**Work to complete**
Your answer should be the lines below from the one holding "Simulation summary" through the one holding "the gas-phase ion-pair", copied exactly and with nothing else.

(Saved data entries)
▬▬▬▬▬▬▬▬▬▬

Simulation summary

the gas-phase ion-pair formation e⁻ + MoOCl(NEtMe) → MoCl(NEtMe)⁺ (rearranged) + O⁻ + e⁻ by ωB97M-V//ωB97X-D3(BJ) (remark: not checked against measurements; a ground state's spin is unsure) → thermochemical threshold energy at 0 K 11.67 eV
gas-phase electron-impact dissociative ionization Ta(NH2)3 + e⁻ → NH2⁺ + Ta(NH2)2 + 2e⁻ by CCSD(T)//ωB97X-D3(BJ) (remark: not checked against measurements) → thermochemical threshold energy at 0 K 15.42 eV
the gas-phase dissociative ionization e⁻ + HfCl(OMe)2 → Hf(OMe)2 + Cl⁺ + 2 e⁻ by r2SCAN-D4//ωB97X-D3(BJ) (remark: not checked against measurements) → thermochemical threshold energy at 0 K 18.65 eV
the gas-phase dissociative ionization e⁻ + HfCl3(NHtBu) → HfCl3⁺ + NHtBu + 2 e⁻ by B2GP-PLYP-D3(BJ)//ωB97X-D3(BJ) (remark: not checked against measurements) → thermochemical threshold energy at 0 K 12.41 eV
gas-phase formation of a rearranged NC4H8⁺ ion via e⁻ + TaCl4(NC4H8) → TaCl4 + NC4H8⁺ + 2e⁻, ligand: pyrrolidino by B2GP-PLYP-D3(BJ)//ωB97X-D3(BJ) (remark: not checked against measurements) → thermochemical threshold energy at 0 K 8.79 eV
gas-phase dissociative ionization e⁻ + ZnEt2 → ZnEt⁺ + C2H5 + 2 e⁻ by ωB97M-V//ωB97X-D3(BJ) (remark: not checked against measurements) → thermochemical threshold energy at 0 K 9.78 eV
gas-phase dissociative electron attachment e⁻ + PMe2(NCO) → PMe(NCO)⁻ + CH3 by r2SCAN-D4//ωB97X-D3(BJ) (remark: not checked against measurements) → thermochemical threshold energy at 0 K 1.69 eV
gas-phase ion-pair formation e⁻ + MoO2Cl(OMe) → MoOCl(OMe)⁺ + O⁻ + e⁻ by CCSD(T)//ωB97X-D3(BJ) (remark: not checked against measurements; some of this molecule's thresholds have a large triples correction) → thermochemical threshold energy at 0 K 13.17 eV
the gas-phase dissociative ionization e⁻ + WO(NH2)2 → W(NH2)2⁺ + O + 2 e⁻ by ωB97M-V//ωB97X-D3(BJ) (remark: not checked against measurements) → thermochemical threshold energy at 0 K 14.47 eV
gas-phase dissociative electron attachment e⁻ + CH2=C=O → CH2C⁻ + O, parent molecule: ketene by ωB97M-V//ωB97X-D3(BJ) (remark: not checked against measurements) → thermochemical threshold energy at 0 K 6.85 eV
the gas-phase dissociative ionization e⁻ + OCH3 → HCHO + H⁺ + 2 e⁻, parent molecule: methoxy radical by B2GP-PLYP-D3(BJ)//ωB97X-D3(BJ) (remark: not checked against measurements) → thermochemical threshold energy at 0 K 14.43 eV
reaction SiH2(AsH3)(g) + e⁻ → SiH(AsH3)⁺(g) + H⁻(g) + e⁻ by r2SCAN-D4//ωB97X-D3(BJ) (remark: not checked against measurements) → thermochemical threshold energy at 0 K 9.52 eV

▬▬▬▬▬▬▬▬▬▬

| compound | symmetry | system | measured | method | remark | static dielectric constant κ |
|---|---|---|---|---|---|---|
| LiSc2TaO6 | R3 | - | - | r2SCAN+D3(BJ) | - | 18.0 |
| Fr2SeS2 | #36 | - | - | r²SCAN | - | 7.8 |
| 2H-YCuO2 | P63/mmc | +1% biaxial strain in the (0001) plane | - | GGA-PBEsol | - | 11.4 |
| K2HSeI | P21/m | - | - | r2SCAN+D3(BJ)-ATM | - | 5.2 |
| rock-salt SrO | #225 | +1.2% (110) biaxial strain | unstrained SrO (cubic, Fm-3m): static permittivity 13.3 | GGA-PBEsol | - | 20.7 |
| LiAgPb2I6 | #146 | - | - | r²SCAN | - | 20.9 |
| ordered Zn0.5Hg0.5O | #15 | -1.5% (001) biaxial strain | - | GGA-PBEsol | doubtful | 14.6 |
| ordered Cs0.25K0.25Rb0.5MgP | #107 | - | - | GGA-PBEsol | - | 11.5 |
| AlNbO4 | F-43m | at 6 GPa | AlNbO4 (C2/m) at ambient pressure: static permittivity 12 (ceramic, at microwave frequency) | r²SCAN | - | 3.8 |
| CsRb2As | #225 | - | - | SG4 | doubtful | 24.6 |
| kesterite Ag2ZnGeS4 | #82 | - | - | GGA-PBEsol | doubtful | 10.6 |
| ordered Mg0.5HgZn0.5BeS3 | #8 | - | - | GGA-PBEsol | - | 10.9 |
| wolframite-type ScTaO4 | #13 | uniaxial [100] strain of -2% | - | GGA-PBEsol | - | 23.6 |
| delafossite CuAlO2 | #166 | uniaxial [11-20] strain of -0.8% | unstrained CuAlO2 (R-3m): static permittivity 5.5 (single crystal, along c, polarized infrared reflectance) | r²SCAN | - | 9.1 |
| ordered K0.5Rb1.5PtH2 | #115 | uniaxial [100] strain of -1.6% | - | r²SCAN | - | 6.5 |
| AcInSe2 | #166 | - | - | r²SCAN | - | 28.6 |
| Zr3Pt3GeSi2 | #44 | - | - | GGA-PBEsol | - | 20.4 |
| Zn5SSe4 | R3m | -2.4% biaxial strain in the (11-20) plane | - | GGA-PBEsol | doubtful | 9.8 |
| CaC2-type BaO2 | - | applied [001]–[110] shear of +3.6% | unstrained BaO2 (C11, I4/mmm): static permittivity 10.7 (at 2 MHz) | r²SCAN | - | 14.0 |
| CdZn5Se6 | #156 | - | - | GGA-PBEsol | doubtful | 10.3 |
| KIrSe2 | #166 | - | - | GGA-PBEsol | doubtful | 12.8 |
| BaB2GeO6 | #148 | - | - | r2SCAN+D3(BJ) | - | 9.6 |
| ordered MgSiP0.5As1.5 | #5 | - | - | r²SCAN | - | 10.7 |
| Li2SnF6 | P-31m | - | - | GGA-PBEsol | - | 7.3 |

▬▬▬▬▬▬▬▬▬▬

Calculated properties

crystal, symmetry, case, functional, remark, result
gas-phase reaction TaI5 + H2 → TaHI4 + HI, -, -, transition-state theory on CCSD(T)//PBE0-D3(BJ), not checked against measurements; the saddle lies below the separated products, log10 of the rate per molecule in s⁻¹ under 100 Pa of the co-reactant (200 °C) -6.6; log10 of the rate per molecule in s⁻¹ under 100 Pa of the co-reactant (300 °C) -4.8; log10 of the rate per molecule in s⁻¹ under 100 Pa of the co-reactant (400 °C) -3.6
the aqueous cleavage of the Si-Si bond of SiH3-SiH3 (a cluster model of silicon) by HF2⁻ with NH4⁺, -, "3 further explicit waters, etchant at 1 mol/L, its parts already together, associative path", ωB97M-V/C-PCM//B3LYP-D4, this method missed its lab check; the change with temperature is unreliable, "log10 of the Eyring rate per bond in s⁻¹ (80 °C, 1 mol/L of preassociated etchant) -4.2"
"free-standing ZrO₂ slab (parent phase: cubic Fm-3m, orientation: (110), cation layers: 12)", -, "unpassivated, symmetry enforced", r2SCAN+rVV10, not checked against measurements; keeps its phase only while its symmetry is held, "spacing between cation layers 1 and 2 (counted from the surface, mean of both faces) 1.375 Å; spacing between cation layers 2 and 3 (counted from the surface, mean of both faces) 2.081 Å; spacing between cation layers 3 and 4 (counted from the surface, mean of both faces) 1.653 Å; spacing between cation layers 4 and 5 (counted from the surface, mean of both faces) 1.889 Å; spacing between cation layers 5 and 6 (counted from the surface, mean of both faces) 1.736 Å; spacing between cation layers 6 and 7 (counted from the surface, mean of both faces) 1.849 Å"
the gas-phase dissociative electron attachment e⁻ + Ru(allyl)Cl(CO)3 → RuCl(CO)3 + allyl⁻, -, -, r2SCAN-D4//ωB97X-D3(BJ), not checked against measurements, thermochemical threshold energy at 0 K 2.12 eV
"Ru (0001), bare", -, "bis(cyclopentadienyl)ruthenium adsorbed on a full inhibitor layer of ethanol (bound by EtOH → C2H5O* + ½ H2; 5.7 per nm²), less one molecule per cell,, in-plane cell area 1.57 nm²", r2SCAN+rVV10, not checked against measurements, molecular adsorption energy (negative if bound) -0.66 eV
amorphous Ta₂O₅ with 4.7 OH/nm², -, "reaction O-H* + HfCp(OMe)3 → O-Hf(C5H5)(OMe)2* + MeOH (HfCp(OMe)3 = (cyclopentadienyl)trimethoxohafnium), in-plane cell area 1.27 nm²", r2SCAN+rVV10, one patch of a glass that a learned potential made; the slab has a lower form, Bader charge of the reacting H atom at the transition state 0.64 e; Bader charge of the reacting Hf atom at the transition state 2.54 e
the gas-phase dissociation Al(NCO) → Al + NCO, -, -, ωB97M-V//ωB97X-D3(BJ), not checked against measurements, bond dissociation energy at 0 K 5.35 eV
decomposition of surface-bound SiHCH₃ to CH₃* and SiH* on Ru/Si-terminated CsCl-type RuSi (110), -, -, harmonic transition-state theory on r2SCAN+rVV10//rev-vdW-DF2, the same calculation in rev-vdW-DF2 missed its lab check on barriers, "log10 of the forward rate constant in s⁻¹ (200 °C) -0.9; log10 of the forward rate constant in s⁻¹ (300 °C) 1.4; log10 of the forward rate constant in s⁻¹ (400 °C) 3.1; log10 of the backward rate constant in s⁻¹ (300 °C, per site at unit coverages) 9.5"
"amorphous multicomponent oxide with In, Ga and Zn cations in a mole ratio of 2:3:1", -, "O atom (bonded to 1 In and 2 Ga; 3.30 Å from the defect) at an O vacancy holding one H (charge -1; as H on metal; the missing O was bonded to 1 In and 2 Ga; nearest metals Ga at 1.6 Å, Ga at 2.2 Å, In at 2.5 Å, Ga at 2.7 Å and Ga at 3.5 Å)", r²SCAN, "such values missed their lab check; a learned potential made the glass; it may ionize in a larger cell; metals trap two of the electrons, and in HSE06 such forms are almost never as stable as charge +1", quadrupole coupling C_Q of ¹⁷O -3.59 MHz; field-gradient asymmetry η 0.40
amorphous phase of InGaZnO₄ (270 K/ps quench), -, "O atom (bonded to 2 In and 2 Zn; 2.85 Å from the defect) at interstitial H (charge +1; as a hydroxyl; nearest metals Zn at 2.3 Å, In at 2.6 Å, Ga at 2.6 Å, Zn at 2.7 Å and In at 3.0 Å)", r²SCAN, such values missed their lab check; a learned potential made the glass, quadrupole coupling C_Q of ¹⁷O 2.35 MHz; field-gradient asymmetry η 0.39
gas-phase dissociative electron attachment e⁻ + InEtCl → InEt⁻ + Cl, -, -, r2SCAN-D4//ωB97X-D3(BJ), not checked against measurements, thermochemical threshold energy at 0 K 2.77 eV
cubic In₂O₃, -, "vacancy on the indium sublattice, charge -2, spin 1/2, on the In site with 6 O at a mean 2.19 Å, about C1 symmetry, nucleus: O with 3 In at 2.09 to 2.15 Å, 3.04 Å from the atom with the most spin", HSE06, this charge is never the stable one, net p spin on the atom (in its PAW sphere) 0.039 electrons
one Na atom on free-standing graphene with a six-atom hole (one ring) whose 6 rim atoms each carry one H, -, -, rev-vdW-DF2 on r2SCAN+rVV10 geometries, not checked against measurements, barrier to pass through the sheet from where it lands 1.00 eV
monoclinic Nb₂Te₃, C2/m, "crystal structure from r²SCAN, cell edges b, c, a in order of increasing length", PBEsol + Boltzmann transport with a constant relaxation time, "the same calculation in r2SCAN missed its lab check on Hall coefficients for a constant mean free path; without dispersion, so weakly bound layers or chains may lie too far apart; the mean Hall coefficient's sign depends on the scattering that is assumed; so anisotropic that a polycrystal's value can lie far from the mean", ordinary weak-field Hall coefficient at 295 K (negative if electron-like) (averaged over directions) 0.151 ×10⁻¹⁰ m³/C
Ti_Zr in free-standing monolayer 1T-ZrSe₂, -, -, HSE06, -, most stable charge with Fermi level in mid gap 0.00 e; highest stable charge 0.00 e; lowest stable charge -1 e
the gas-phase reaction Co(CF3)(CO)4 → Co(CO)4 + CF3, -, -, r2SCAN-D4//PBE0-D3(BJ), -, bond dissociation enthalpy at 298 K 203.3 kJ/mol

▬▬▬▬▬▬▬▬▬▬

**Exercise answer**
Simulation summary

the gas-phase ion-pair formation e⁻ + MoOCl(NEtMe) → MoCl(NEtMe)⁺ (rearranged) + O⁻ + e⁻ by ωB97M-V//ωB97X-D3(BJ) (remark: not checked against measurements; a ground state's spin is unsure) → thermochemical threshold energy at 0 K 11.67 eV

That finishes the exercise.